◆ Provided text ◆
== Segment start ==
Metadata-Version: 2.4
Name: dbt-logbook
Version: 0.6.0
Summary: Run history for dbt. Every invocation recorded, nothing overwritten.
Author: Debabrata Saha
License-Expression: Apache-2.0
License-File: LICENSE
Keywords: data engineering,dbt,observability,run history
Requires-Python: >=3.10
Requires-Dist: croniter>=6.2.3
Requires-Dist: fastapi>=0.110
Requires-Dist: mcp>=1.28.1
Requires-Dist: pyyaml>=6.0
Requires-Dist: typer>=0.12
Requires-Dist: uvicorn>=0.29
Description-Content-Type: text/markdown

# dbt-logbook

The self-hosted operations layer for production dbt Core. Keep dbt Core, add
the missing operational layer, stay self-hosted.

At its core: run history. dbt writes `run_results.json` and overwrites it on
the next run; dbt-logbook keeps every run in a local SQLite store and gives you
the views that history makes possible - run timelines, regressions, diffs,
scheduling, CI state, an agent-facing metadata API - with zero configuration
and zero changes to your dbt project.
== Segment end ==
◆ To do ◆
Please answer these questions about the dbt-logbook text above.
1. What is the minimum Python version the package requires?
2. Which file does dbt overwrite on the next run?
3. Where does dbt-logbook keep every run?

◆ Available data ◆
== Segment start ==
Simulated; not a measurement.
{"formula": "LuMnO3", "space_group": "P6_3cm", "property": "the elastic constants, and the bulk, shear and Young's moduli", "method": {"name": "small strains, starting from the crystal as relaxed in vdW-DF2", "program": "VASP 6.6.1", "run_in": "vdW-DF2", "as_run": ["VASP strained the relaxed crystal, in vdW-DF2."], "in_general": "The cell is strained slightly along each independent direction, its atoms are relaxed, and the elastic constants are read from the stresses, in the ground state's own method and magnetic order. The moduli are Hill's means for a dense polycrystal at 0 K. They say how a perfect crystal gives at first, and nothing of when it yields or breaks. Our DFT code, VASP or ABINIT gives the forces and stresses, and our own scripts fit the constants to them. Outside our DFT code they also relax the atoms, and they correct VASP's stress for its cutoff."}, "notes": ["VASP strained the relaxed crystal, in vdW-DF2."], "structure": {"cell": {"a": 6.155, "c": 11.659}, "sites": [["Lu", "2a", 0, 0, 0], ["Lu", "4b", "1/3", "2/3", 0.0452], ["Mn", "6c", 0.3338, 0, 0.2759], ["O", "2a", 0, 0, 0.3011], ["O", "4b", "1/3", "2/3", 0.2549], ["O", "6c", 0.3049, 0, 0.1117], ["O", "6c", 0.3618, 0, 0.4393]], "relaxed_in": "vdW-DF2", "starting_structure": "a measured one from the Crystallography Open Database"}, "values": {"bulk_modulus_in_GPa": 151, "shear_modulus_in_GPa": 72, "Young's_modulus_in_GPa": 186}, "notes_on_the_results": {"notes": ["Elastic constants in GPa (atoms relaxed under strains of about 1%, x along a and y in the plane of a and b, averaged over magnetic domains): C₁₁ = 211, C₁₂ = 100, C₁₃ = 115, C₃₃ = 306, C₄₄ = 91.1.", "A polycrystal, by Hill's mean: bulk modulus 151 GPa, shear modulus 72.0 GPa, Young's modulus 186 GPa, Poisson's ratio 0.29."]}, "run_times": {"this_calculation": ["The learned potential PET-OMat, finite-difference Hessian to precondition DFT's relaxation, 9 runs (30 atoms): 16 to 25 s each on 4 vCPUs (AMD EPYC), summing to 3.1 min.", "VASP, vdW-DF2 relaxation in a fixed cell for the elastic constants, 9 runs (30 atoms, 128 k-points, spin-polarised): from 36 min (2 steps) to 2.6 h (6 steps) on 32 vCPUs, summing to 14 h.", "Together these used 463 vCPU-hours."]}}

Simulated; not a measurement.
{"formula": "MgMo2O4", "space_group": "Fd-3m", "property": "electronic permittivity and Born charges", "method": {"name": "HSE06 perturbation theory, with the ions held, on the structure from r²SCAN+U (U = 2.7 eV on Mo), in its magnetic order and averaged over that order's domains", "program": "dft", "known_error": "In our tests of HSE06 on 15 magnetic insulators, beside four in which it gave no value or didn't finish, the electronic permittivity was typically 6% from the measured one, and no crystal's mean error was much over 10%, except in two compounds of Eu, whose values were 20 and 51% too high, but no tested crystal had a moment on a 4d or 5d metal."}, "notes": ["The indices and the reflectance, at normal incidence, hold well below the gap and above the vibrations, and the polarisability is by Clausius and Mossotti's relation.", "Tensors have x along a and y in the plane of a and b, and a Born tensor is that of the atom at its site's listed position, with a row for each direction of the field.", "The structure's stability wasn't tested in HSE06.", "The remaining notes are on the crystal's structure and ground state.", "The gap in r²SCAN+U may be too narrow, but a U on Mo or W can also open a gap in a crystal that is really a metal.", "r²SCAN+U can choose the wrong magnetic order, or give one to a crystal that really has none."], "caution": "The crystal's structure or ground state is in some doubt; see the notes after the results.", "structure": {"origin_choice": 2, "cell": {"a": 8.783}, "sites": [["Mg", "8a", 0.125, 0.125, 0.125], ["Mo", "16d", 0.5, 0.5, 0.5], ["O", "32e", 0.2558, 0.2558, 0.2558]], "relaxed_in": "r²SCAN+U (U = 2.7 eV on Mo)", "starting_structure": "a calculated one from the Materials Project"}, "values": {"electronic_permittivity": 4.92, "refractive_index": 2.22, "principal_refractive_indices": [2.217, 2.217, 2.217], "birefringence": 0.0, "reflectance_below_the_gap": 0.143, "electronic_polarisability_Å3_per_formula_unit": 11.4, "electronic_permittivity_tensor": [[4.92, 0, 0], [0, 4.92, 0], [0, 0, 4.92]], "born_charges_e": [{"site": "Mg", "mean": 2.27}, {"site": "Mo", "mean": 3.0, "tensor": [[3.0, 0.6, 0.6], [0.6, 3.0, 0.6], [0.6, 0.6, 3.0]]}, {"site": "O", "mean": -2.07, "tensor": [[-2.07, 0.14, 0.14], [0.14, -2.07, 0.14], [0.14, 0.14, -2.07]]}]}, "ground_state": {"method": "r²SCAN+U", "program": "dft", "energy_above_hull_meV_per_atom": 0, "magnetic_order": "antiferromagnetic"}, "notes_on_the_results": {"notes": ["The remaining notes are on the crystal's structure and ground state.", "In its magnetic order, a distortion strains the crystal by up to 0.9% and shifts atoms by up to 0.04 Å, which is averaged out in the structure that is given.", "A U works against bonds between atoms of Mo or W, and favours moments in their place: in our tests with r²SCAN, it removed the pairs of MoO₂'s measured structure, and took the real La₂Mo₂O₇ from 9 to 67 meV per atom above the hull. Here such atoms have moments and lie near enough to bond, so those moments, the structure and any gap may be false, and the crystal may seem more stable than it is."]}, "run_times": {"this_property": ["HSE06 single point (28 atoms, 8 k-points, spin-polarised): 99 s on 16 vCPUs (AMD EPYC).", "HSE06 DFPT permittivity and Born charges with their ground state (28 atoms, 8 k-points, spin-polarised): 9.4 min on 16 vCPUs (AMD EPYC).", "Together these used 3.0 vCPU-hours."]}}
== Segment end ==
◆ Exercise output ◆
1. Python 3.10.
2. `run_results.json`.
3. In a local SQLite store.